Required Skills & Qualifications
Technical Skills
- Expert proficiency in developing ETL/ELT solutions using PySpark.
- Strong experience in workflow management and scheduling tools, specifically Apache Airflow.
- In-depth knowledge of AWS data services including:
- AWS EMR (Elastic MapReduce)
- AWS Glue
- AWS Redshift
- Amazon S3
- Proven experience implementing and managing data streams using Kafka.
- Familiarity with Change Data Capture (CDC) tools like Debezium.
- Hands-on experience with diverse database technologies: MySQL, PgSQL, and MongoDB.
- Solid understanding of data warehousing concepts, dimensional modeling, and best practices for both batch and real-time data processing.

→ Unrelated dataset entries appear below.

Computed values

Within LAK with a full core hole on r2SCAN geometries, an O atom (of a hydroxyl; neighbours Zn at 1.94 Å (which has 4 O), Ga at 1.96 Å (5 O), Zn at 2.23 Å (5 O); H at 0.978 Å; 0.98 Å from the defect) at interstitial H (charge +1; as a hydroxyl; nearest metals Ga at 2.3 Å, Zn at 2.4 Å, Ga at 2.5 Å, Zn at 2.7 Å and Ga at 2.9 Å) in amorphous InGaZnO_x (In/Ga/Zn molar ratio 1/2/1) (remark: such values missed their lab check; a learned potential made the glass) is found to have a shift of the onset of the O K-edge absorption (relative to the same atom without the defect) of 2.10 eV and a shift of the centroid of the O K-edge absorption (relative to the same atom without the defect) of 0.94 eV. Within LAK with a full core hole on r2SCAN geometries, an O atom (neighbours Zn at 1.98 Å (which has 4 O), In at 2.07 Å (4 O), Zn at 2.09 Å (4 O), Zn at 2.13 Å (4 O); 2.54 Å from the defect) at an O vacancy (charge +2; the missing O was bonded to 2 In and 2 Zn; nearest metals In at 2.5 Å, Zn at 2.6 Å, Zn at 2.6 Å, Zn at 2.6 Å and In at 2.7 Å) in amorphous InGaZnO_x (In/Ga/Zn molar ratio 5/1/6) (remark: such values missed their lab check; a learned potential made the glass) is found to have a shift of the onset of the O K-edge absorption (relative to the same atom without the defect) of -0.82 eV and a shift of the centroid of the O K-edge absorption (relative to the same atom without the defect) of -0.23 eV. Within LAK with a full core hole on r2SCAN geometries, an O atom (of a hydroxyl; neighbours Ga at 1.97 Å (which has 5 O), Zn at 2.10 Å (4 O), Zn at 2.21 Å (4 O); H at 0.971 Å; 0.97 Å from the defect) at interstitial H (charge +1; as a hydroxyl; nearest metals Ga at 2.3 Å, Zn at 2.4 Å, Zn at 2.5 Å, Zn at 2.6 Å and In at 3.1 Å) in amorphous InGaZnO_x (In/Ga/Zn molar ratio 1/1/2) (remark: such values missed their lab check; a learned potential made the glass) is found to have a shift of the onset of the O K-edge absorption (relative to the same atom without the defect) of 1.42 eV and a shift of the centroid of the O K-edge absorption (relative to the same atom without the defect) of 0.44 eV. Within LAK with a full core hole on r2SCAN geometries, an O atom (neighbours Zn at 1.91 Å (which has 4 O), Zn at 2.06 Å (5 O), In at 2.15 Å (5 O), In at 2.35 Å (6 O); 1.79 Å from the defect) at an O vacancy (charge +2; the missing O was bonded to 1 In, 1 Ga and 1 Zn; nearest metals In at 2.1 Å, Ga at 2.3 Å, Zn at 2.4 Å, In at 3.0 Å and In at 3.4 Å) in amorphous-phase InGaZnO4 (remark: such values missed their lab check; a learned potential made the glass) is found to have a shift of the onset of the O K-edge absorption (relative to the same atom without the defect) of -0.22 eV and a shift of the centroid of the O K-edge absorption (relative to the same atom without the defect) of -0.19 eV. The O atom (of those within 4 Å) whose 1s level changes most at an O vacancy (charge 0) in amorphous InGaZnO_x (In/Ga/Zn molar ratio 1/3/6) was studied in r2SCAN with a full core hole (remark: such values missed their lab check; a learned potential made the glass; some sites may ionize in a larger cell; some sites include a lasting rearrangement of the glass), where its shift of the onset of the O K-edge absorption (relative to the same atom without the defect, mean over 17 sites) equals -0.33 eV, its shift of the onset of the O K-edge absorption (relative to the same atom without the defect, lowest of 17 sites) equals -0.82 eV, its shift of the onset of the O K-edge absorption (relative to the same atom without the defect, highest of 17 sites) equals 0.29 eV, its scatter (1σ) of the shift of the onset of the O K-edge absorption (over 17 sites) equals 0.29 eV, its shift of the onset of the O K-edge absorption (relative to the same atom without the defect, mean over the 3 sites where it's bonded to 2 Ga and 1 Zn) equals -0.31 eV and its shift of the onset of the O K-edge absorption (relative to the same atom without the defect, mean over the 6 sites where it's bonded to 1 Ga and 3 Zn) equals -0.40 eV. Within LAK with a full core hole on r2SCAN geometries, an O atom (neighbours Zn at 1.94 Å (which has 4 O), In at 2.01 Å (5 O), In at 2.10 Å (6 O), Zn at 2.19 Å (4 O); 2.2 Å from the defect) at an O vacancy (charge +2; the missing O was bonded to 2 In, 1 Ga and 1 Zn; nearest metals Zn at 2.1 Å, In at 2.4 Å, Ga at 2.5 Å, In at 2.7 Å and Zn at 3.3 Å) in amorphous InGaZnO_x (In/Ga/Zn molar ratio 3/1/1) (remark: such values missed their lab check; a learned potential made the glass; includes a lasting rearrangement of the glass) is found to have a shift of the onset of the O K-edge absorption (relative to the same atom without the defect) of 0.14 eV and a shift of the centroid of the O K-edge absorption (relative to the same atom without the defect) of -0.08 eV. The O atom (of those within 4 Å) whose 1s level changes most at an O vacancy (charge 0) in amorphous In-Ga-Zn oxide (In:Ga:Zn = 1:1:4) was studied in r2SCAN with half a core hole (remark: such values missed their lab check; a learned potential made the glass; some sites may ionize in a larger cell; some sites include a lasting rearrangement of the glass), where its shift of the onset of the O K-edge absorption (relative to the same atom without the defect, mean over 16 sites) equals -0.37 eV, its shift of the onset of the O K-edge absorption (relative to the same atom without the defect, lowest of 16 sites) equals -0.96 eV, its shift of the onset of the O K-edge absorption (relative to the same atom without the defect, highest of 16 sites) equals 0.22 eV, its scatter (1σ) of the shift of the onset of the O K-edge absorption (over 16 sites) equals 0.36 eV, its shift of the onset of the O K-edge absorption (relative to the same atom without the defect, mean over the 4 sites where it's bonded to 1 Ga and 3 Zn) equals -0.18 eV and its shift of the onset of the O K-edge absorption (relative to the same atom without the defect, mean over the 4 sites where it's bonded to 4 Zn) equals -0.43 eV. Within LAK with a full core hole on r2SCAN geometries, an O atom (neighbours Ga at 1.82 Å (which has 4 O), Ga at 1.91 Å (5 O), Ga at 1.93 Å (5 O); 2.64 Å from the defect) at an O vacancy (charge +2; the missing O was bonded to 3 Ga; nearest metals Ga at 2.6 Å, Ga at 2.8 Å, Ga at 2.8 Å, Ga at 3.0 Å and Ga at 3.2 Å) in amorphous-phase Ga2O3 (remark: such values missed their lab check; a learned potential made the glass) is found to have a shift of the onset of the O K-edge absorption (relative to the same atom without the defect) of -0.39 eV and a shift of the centroid of the O K-edge absorption (relative to the same atom without the defect) of -0.35 eV. Within r2SCAN with a full core hole, an O atom (neighbours In at 2.17 Å (which has 4 O), In at 2.20 Å (6 O), In at 2.21 Å (5 O), In at 2.42 Å (5 O); 2.63 Å from the defect) at an O vacancy (charge 0; the missing O was bonded to 3 In; nearest metals In at 1.8 Å, In at 2.2 Å, In at 2.3 Å, In at 2.8 Å and Ga at 3.8 Å) in amorphous In-Ga-O with In:Ga = 3:1 (remark: such values missed their lab check; a learned potential made the glass) is found to have a shift of the onset of the O K-edge absorption (relative to the same atom without the defect) of -0.53 eV and a shift of the centroid of the O K-edge absorption (relative to the same atom without the defect) of -0.27 eV. Within r2SCAN with half a core hole, an O atom (neighbours In at 2.06 Å (which has 4 O), In at 2.07 Å (5 O), In at 2.17 Å (5 O); 2.08 Å from the defect) at an O vacancy (charge +2; the missing O was bonded to 2 In and 1 Ga; nearest metals In at 2.3 Å, In at 2.4 Å, Ga at 2.6 Å, Zn at 3.4 Å and Ga at 3.5 Å) in amorphous In-Ga-Zn oxide (In:Ga:Zn = 3:1:2) (remark: such values missed their lab check; a learned potential made the glass) is found to have a shift of the onset of the O K-edge absorption (relative to the same atom without the defect) of -0.68 eV and a shift of the centroid of the O K-edge absorption (relative to the same atom without the defect) of -0.05 eV. An O atom (neighbours Zn at 2.05 Å (which has 4 O), In at 2.13 Å (5 O), In at 2.13 Å (5 O), In at 2.14 Å (6 O); 2.67 Å from the defect) at an O vacancy (charge 0; the missing O was bonded to 3 In and 1 Zn; nearest metals Zn at 1.9 Å, In at 2.1 Å, In at 2.2 Å, In at 2.7 Å and Zn at 3.3 Å) in amorphous In-Zn-O with In:Zn = 1:1 was studied in LAK with a full core hole on r2SCAN geometries (remark: such values missed their lab check; a learned potential made the glass; the structure isn't a minimum in HSE06; it may ionize in a larger cell), where its shift of the onset of the O K-edge absorption (relative to the same atom without the defect) equals -0.66 eV and its shift of the centroid of the O K-edge absorption (relative to the same atom without the defect) equals -0.07 eV. An O atom (of a hydroxyl; neighbours In at 2.11 Å (which has 5 O), In at 2.15 Å (5 O); H at 0.990 Å; 0.99 Å from the defect) at interstitial H (charge +1; as a hydroxyl; nearest metals In at 2.6 Å, In at 2.6 Å, In at 2.7 Å, In at 3.2 Å and In at 3.5 Å) in amorphous In-Ga-Zn oxide (In:Ga:Zn = 4:1:1) was studied in r2SCAN with half a core hole (remark: such values missed their lab check; a learned potential made the glass; the structure isn't a minimum in HSE06), where its shift of the onset of the O K-edge absorption (relative to the same atom without the defect) equals 1.76 eV and its shift of the centroid of the O K-edge absorption (relative to the same atom without the defect) equals 1.58 eV.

Simulation summary

Q: What does HSE06@PBE give for 2H-GaP (+1% biaxial strain parallel to (0001))?
A: The computed lowest direct bandgap is 1.849 eV.
Experiment gives GaP (P63mc) a band gap of 2.19 eV (nanostructure, film, 10 K, photoluminescence excitation).

Task: estimate the GGA-PBEsol result for RbCl (Pm-3m) (+2.4% uniaxial strain along [110]).
Answer: computed lowest direct bandgap 4.952 eV
In the lab, unstrained RbCl (Fm-3m) shows a band gap of 8.3 eV.

Task: estimate the HSE result for CdSnO2 (Pm) (on the lattice of MgSnO2).
Answer: computed lowest direct bandgap 1.179 eV

Q: What does GGA-PBEsol give for TaPb₂YO₆ (#25)?
A: The computed lowest direct bandgap is 2.517 eV.

Q: What does HSE give for tetragonal PbTiO3 (P4mm)?
A: The computed lowest direct bandgap is 3.817 eV.

Task: estimate the HSE06@PBE result for a sheet of SnTe (+1.5% uniaxial strain in its plane, at right angles to a shortest lattice vector) (remark: doubtful: the k-points may have missed a band edge, or a crossing of bands).
Answer: computed lowest direct bandgap 0.929 eV

Task: estimate the rev-vdW-DF2 result for Mo₄SeTe₇ (#156).
Answer: computed lowest direct bandgap 0.586 eV

Task: estimate the GGA-PBE result for TiPbSr₂O₆ (#123).
Answer: computed lowest direct bandgap 1.681 eV

Q: What does SCAN give for InBP₂ (#115)?
A: The computed lowest direct bandgap is 0.680 eV.

Q: What does r2SCAN+rVV10 give for Ge₂Sc₂Se₅ (#164)?
A: The computed lowest direct bandgap is 0.974 eV.

Task: estimate the PBE0@PBE result for h-BN (+1.12% shear, axes [11̄00] and [112̄0]).
Answer: computed lowest direct bandgap 5.555 eV
As measured, BN (hexagonal (layered), P63/mmc) has a smallest direct gap of 6.42 eV (film, 300 K, photocurrent excitation spectroscopy).

Q: What does GW (G0W0 from PBE) give for AlN (#194) (at a pressure of 2 GPa)?
A: The computed lowest direct bandgap is 3.791 eV.
As measured, AlN (F-43m) has a smallest direct gap of 5.93 eV (film, spectroscopic ellipsometry).

Task: estimate the GGA-PBEsol result for SnHfO2S (P4/mmm) (at 4 GPa).
Answer: computed lowest direct bandgap 0.537 eV

Q: What does HSE06@PBE give for Ge₅SiN₈ (#166) (+2% biaxial strain parallel to (0001))?
A: The computed lowest direct bandgap is 3.154 eV.

Q: What does GGA-PBEsol give for ZrCs₂F₆ (#164) (remark: doubtful)?
A: The computed lowest direct bandgap is 7.068 eV.

Task: estimate the HSE result for Al₃PAsSb (#44) (at the lattice parameters of Ga₃PAsSb).
Answer: computed lowest direct bandgap 1.924 eV

Q: What does GLLB-SC give for BiTlS₂ (#166)?
A: The computed lowest direct bandgap is 1.268 eV.
When it is measured, the band gap is 0.4 eV.

Task: estimate the PBE+D3(BJ) result for 1T-ZrSe₂ (at the lattice parameters of SnSe₂).
Answer: computed lowest direct bandgap 0.801 eV
Experiment gives unstrained ZrSe2 (P-3m1) a smallest direct gap of 1.61 eV.

Q: What does HSE give for Ba8Bi4OH2 (I4/mmm)?
A: The computed lowest direct bandgap is 1.019 eV.

Q: What does PBE0@PBE give for CaZnO2 (P-4m2) (-1.5% biaxial strain in the (001) plane)?
A: The computed lowest direct bandgap is 4.340 eV.

Q: What does LDA give for H4NF (P63mc)?
A: The computed lowest direct bandgap is 6.654 eV.

Q: What does GFN1-xTB (tight binding) give for Ge₅Si₉ (#160)?
A: The computed lowest direct bandgap is 0.898 eV.

Task: estimate the GGA-PBE result for CsCl-type CsI (Pm-3m) (-1.2% biaxial strain in the (110) plane).
Answer: computed lowest direct bandgap 3.776 eV
As measured, unstrained CsI (Pm-3m) has a band gap of 6.2 eV.

Q: What does GGA-PBEsol give for YScO3 (P3m1)?
A: The computed lowest direct bandgap is 4.026 eV.

Q: What does GGA-PBEsol give for VTaO₅ (#63)?
A: The computed lowest direct bandgap is 0.966 eV.

Task: estimate the PBEsol+D3(BJ) result for Sn₂GeSiO₈ (#35) (-1.5% strain applied along the [001] axis).
Answer: computed lowest direct bandgap 1.573 eV

Task: estimate the PBE0@PBE result for zinc-blende ZnS (#216).
Answer: computed lowest direct bandgap 4.286 eV
Experiment gives ZnS (F-43m) a band gap of 3.7 eV (zincblende, 300 K).

Task: estimate the GGA-PBE result for HfGeSi₄N₈ (#6).
Answer: computed lowest direct bandgap 2.915 eV

Q: What does r²SCAN give for Au2BiScO4 (P-3m1) (+1.5% biaxial strain in the (0001) plane, other dimensions held)?
A: The computed lowest direct bandgap is 2.252 eV.

Q: What does GW (G0W0 from PBE) give for K2ClI (P4/mmm)?
A: The computed lowest direct bandgap is 6.600 eV.

Q: What does revPBE give for AlInN₂ (#156)?
A: The computed lowest direct bandgap is 0.887 eV.
Experimentally, Al0.5In0.5N (alloy, wurtzite, P63mc) has an optical gap of 2.56 eV (film, sputtered on sapphire, degenerate n-type 10^20-10^21 cm-3, Burstein-Moss shifted).

Task: estimate the HSE06+D3(BJ) result for InScN₂ (#166) (+4.5% uniaxial deformation along [11̄00], cell otherwise fixed).
Answer: computed lowest direct bandgap 2.878 eV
r²SCAN gives Cu2SiS3 (Imm2, no. 44) an atomic volume of 17 Å³ per atom.

OFR2 predicts that NbW3 intermetallic (Immm, no. 71) has a calculated energy band gap of 0.0 eV.

r²SCAN predicts that KTlIn2F4 (potassium thallium indium fluoride) (Pm, no. 6) has a calculated energy band gap of 1.1 eV.

GGA-PBEsol predicts that YScCS (P-3m1, no. 164) has an E_f of -1.3 eV atom⁻¹.

HISS gives Ba2ZnTe2F2 (P-4m2, no. 115) a calculated direct band gap of 2.702 eV.

GGA-PBEsol gives BaAu2Sn2 (I4/mmm) an E_f of -0.6 eV atom⁻¹.

HSE predicts that Cs3RbAu2P2 (cesium rubidium gold phosphide) (Pm, no. 6) has a wavenumber of the lowest-lying optical phonon at the Brillouin zone centre (negative if imaginary) of 22.85 1/cm.

HSE gives Sr2PbS3 (strontium lead sulfide) (P-3m1, no. 164) a calculated direct band gap of 2.783 eV.

GGA-PBEsol gives In5Ga2Sb3As4 (R3m, no. 160) (uniaxially strained by -3.6% along [0001]) a wavenumber of the lowest-lying optical phonon at the Brillouin zone centre (negative if imaginary) of 20.81 1/cm.

GGA-PBEsol gives D019 YMg3 (P63/mmc, no. 194) an electronic DOS in a window of about ±0.2 eV centered on the Fermi energy of 0.850 states/eV per atom, an arithmetic mean of the Voigt and Reuss shear moduli of 21.17 GPa, an aggregate Young's modulus Y (VRH) of 54.48 GPa, an elastic stiffness c11 of 71.59 GPa, an elastic stiffness c12 of 36.02 GPa and an elastic stiffness c13 of 19.37 GPa.

HISS gives AgCuAl2Se4 (silver copper aluminum selenide) (I-42m, no. 121) an elastic stiffness c13 of 53.02 GPa, an elastic stiffness c33 of 86.24 GPa, an elastic stiffness c44 of 31.59 GPa, a ν_H of 0.330, a polycrystalline P-wave velocity of 4.520 km/s and a transverse elastic wave velocity in the polycrystal of 2.277 km/s.

HSE predicts that Na2CuAs (sodium copper arsenide) (Cmcm, no. 63) (+2% strain along the [001] axis, no transverse cell relaxation) (remark: without LO-TO splitting) has a highest-frequency Γ mode without LO–TO splitting of 282 1/cm.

Calculations on Pt4Au3Sn (space group I4/mmm, No. 139) with MACE-MPA-0 (machine-learned potential) (remark: without LO-TO splitting) yield a highest-frequency Γ mode without LO–TO splitting of 151 cm⁻¹.
With r2SCAN meta-GGA, we obtain for CdHgOTe (space group P-4, No. 81) a formation enthalpy of -0.48 eV per atom.
With optB88-vdW, we obtain for Hf3ZrBi2As2 (space group P3m1, No. 156) a density of states N(E) averaged over approximately EF ± 0.2 eV of 0.286 states/eV per atom.
With r2SCAN meta-GGA, we obtain for C14H8O2 (space group P21/c) (at 1 GPa) (remark: doubtful) a hole effective mass mh* harmonically averaged over directions of 5.260 m_0.
Calculations on Cd2MgSe3 (space group Immm, No. 71) with r2SCAN meta-GGA yield a formation enthalpy of -0.90 eV per atom.
Calculations on C2N2O (space group Pbca, No. 61) with HSE06+D3(BJ) yield a calculated minimum direct energy gap of 6.770 eV and a hole effective mass mh* harmonically averaged over directions of 2.289 m_0.
Calculations on Zr2VAl3 (space group R-3m, No. 166) (ISPIN = 1) with HSE06 hybrid DFT yield a density of states N(E) averaged over approximately EF ± 0.4 eV of 0.611 states/eV per atom.
With DFT-LDA, we obtain for CBrN (space group R3m, No. 160) a B0 of 16 GPa.
Calculations on FeCoAl (space group I4mm, No. 107) with BEEF-vdW yield a formation enthalpy of -0.29 eV per atom.
Calculations on HfVMo2N2 (space group Amm2, No. 38) (keeping the TiVMo2N2 lattice) with PBEsol+DMFT yield a calculated band gap of 0.00 eV.
Calculations on CaBi2HfO6 (space group R3) with MACE-MPA-0 (machine-learned potential) (remark: without LO-TO splitting) yield a highest-frequency Γ mode without LO–TO splitting of 617 cm⁻¹.
With r²SCAN+D3(BJ), we obtain for Hf2SnS4Te2 (space group P3m1) (-0.8% biaxial strain in the (0001) plane) a V/N of 25.0 Å^3/atom.
Calculations on CoAu2SnIn (space group P3m1, No. 156) (FM) with TM yield a V/N of 18.9 Å^3/atom.
Calculations on Ti5Ni3Pd3Al (space group Imm2, No. 44) (6 GPa) with PET-OMat-S (machine-learned potential) yield a V/N of 13.9 Å^3/atom.
Measurements on unstrained TiPd3 (Pm-3m) find a volume of 13.94 Å³/atom (diffraction). With rMS-RPBEl, we obtain for L12 TiPd3 (space group Pm-3m, No. 221) (uniaxially strained by -3.6% along [111]) a V/N of 14.5 Å^3/atom.
When unstrained PbHfS3 (Pnma) is measured, the volume is 23.40 Å³/atom (diffraction). Calculations on PbHfS3 (space group R3c, No. 161) (under biaxial strain of -1.6% in the (0001) plane) with HSE06 hybrid DFT yield a V/N of 23.4 Å^3/atom.
Calculations on LiTiPt6 (space group P4/mmm, No. 123) with r2SCAN meta-GGA yield a volumetric mass density of 17.36 g/cm³, a mean nearest-neighbor separation of 2.738 Å, an a-axis length of 3.901 Å, a unit-cell parameter c of 7.702 Å and an average distance from the Li site to its 12 nearest neighbors of 2.743 Å.
With HSE06 hybrid DFT, we obtain for HfTiNi2Si2 (space group R3m) a calculated band gap of 0.97 eV.
Calculations on Mg4LaAl3 (space group P4/mmm, No. 123) (under biaxial strain of -1% in the (100) plane) with PET-MAD-S 1.6 (machine-learned potential) yield a strain energy of 1.209 meV/atom and a mean biaxial stress (tension positive) of -0.859 GPa.
With r²SCAN+D4, we obtain for C9H3BCl4F2N2 (space group P-1, No. 2) (remark: doubtful) a hole effective mass mh* harmonically averaged over directions of 3.201 m_0.
Experimentally, unstrained FePt3 (Pm-3m) has a volume of 14.42 Å³/atom (diffraction). With SCAN+rVV10, we obtain for L12 FePt3 (space group Pm-3m, No. 221) (under biaxial strain of -0.8% in the (001) plane) (remark: not the ground state) a V/N of 14.0 Å^3/atom.
Calculations on Fe3Cd (space group Pm-3n, No. 223) with r2SCAN meta-GGA yield a calculated band gap of 0.00 eV.
Calculations on Sc6WO12 (space group R-3, No. 148) (under biaxial strain of +1.2% in the (0001) plane) with r2SCAN meta-GGA yield a calculated minimum direct energy gap of 3.644 eV.
Calculations on Sr2CdPBi (space group P4/mmm, No. 123) with PET-MAD-S 1.6 (machine-learned potential) yield a V/N of 33.4 Å^3/atom.
With r2SCAN meta-GGA, we obtain for Pd2Pt2Al (space group I4/mmm) (on the lattice of Pd2Au2Al) a density of states N(E) averaged over approximately EF ± 0.2 eV of 1.042 states/eV per atom.
Calculations on Co3RuAl2 (space group Cm, No. 8) with GGA-PBEsol yield a formation enthalpy of -0.19 eV per atom.
Calculations on ScAl6BN8 (space group P3m1, No. 156) with PET-OMat-S (machine-learned potential) yield a formation enthalpy of -1.28 eV per atom.
With PBEsol+D3(BJ), we obtain for C2H12Al2N2 (space group P21/c, No. 14) (remark: doubtful: it includes the strain energy of another functional's geometry) a formation enthalpy of -0.22 eV per atom.
In the lab, unstrained ZrS3 (monoclinic, P21/m) shows a density of 3.66 g/cm³ (298 K). Calculations on ZrS3 (space group Cmcm, No. 63) (uniaxially strained by +1% along [001]) with HSE06+D3 yield an a-axis length of 5.110 Å, a length of lattice vector b of 18.47 Å, a unit-cell parameter c of 3.657 Å, a volumetric mass density of 3.606 g/cm³, a mean nearest-neighbor separation of 2.325 Å and a minimum first-shell distance around Zr of 2.602 Å.
When UPdAs2 (P4/nmm) is measured, the ordered moment is 1.69 μB (for U, 8.7 K, neutron diffraction). With LDA (VWN), we obtain for UPdAs2 (space group P4/nmm, No. 129) a density of states N(E) averaged over approximately EF ± 0.4 eV of 1.557 states/eV per atom and a largest atomic spin magnetic moment of 1.255 μB.
With PET-OMat-S (machine-learned potential), we obtain for Fe6AlGe (space group P4/mmm, No. 123) (remark: without LO-TO splitting) a highest-frequency Γ mode without LO–TO splitting of 340 cm⁻¹.
With HSE06 hybrid DFT, we obtain for RbKHgSb (space group P63mc, No. 186) a density of states N(E) averaged over approximately EF ± 0.2 eV of 0.431 states/eV per atom.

First-principles data

[HSE06 hybrid DFT] Lu2Hf3N6 [C2/m]: theoretical minimum direct band gap = 2.01 eV, bandgap calculated with spin–orbit coupling (SOC) = 1.36 eV
[r2SCAN meta-GGA] ordered Ge0.5Si0.5 [P-6m2, no. 187]: net magnetization = 0.00 μB per atom
[r2SCAN meta-GGA] Ti7O13 [C2/m], (010) surface: specific surface energy = 0.83 J/m2
[r2SCAN+rVV10] Ba2MgTe3 [Pnma, no. 62]: ΔE_f = -1.76 eV/atom
[r2SCAN meta-GGA] Rb2ZnSiTe4 [I-42m, no. 121]: theoretical energy gap = 1.44 eV
[r2SCAN meta-GGA] TiPt5Si [P4/mmm, no. 123]: density = 16.40 g cm⁻³, energy above the lowest-energy combination of other phases = -30 meV/atom, cohesive energy = 6.28 eV/atom, DOS(E_F) = 0.20 per eV per atom
[r2SCAN meta-GGA] MoGeSi [P4/mmm]: net magnetization = 0.00 μB per atom
[SCAN] Mg7Be16N15 [C2/m, no. 12]: V/N = 7.5 Å³/atom
[r2SCAN+rVV10, without spin-orbit coupling, averaged at 300 K, over all directions] Cs2AgNbS4 [Fddd, no. 70]: average hole effective mass = 2.14 m0
[r2SCAN+U] PbV2O7 [Pa-3, no. 205]: V/N = 18.0 Å³/atom
[vdW-DF-cx] BaPb2O3 [P-3, no. 147]: density = 6.90 g cm⁻³, energy above the lowest-energy combination of other phases = 52 meV/atom
[r2SCAN meta-GGA] SrLaPrCo2ThO8(101) slab [P4mm, no. 99]: specific surface energy = 0.99 J/m2
[r2SCAN meta-GGA] Pb2Sc5Hf2N6 [P63/mmc, no. 194]: ΔE_f = -1.70 eV/atom
[r2SCANh] RbAgGaAlS4 [C2/c, no. 15]: theoretical energy gap = 2.95 eV
[r2SCAN meta-GGA] Zr5In12Sn3 [I4/m]: ΔE_f = -0.32 eV/atom
[r2SCAN+rVV10] TiSeS(11-20) slab [P63mc, no. 186]: specific surface energy = 0.94 J/m2
[r2SCAN meta-GGA] CoAl [Imma]: density = 5.90 g cm⁻³, energy above the lowest-energy combination of other phases = 134 meV/atom, cohesive energy = 4.56 eV/atom, DOS(E_F) = 0.28 per eV per atom; vs experimental value: CoAl (B2, Pm-3m): density 6.14 g/cm³ (from lattice parameters)
[r2SCAN meta-GGA] NaTl [P4/mmm, no. 123]: incompressibility = 21 GPa
[r2SCAN meta-GGA] cubic AlSb: modulus of rigidity (G) = 33 GPa, elastic modulus (E) = 82 GPa; vs experimental value: shear modulus 31.1 GPa (zincblende, isotropic polycrystal average), Young's modulus 83 GPa (polycrystal, 298 K)
[r2SCAN meta-GGA] Ti5C4Bi [P63/mmc, no. 194]: incompressibility = 171 GPa
[r2SCAN meta-GGA] Hf3O [R-3c], (01-12) surface: work function = 3.75 eV
[RPA, on RPBE's structures] Ti2BiN(001) slab [Pmmn, no. 59], sites: 1: E_ads(H) from the RPA = 0.56 eV
[r2SCAN+U] RbBaBiF6 [P3, no. 143]: V/N = 17.2 Å³/atom
[a learned potential, on slabs that it relaxed and DFT didn't] Zr3Sn2B4 [P-3m1, no. 164]: average surface energy of the equilibrium crystal shape from slabs relaxed with a machine-learned potential rather than DFT = 1.36 J/m2, relative area of the predominant {hkl} family on the equilibrium crystal shape (ECS), from MLIP-optimized slabs without DFT reoptimization = 57 %, equilibrium morphology flatness from MLFF-optimised slabs without DFT re-optimisation = 2.9, equilibrium morphology elongation (slabs optimised with an ML potential, not with DFT) = 1, equilibrium morphology sphericity (slabs optimised by ML potential, not by DFT) = 0.77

- Proficiency in a scripting language, preferably Python.
General Qualifications
- Bachelor’s or Master’s degree in Computer Science, Engineering, or a related field.
- Excellent problem-solving, analytical, and communication skills.
- Ability to work independently and collaboratively in a fast-paced, dynamic environment.
Nice to Have (Preferred Skills)
- Experience with Infrastructure as Code (e.g., Terraform, CloudFormation).
- Knowledge of containerization technologies (Docker, Kubernetes).
- Familiarity with CI/CD pipelines.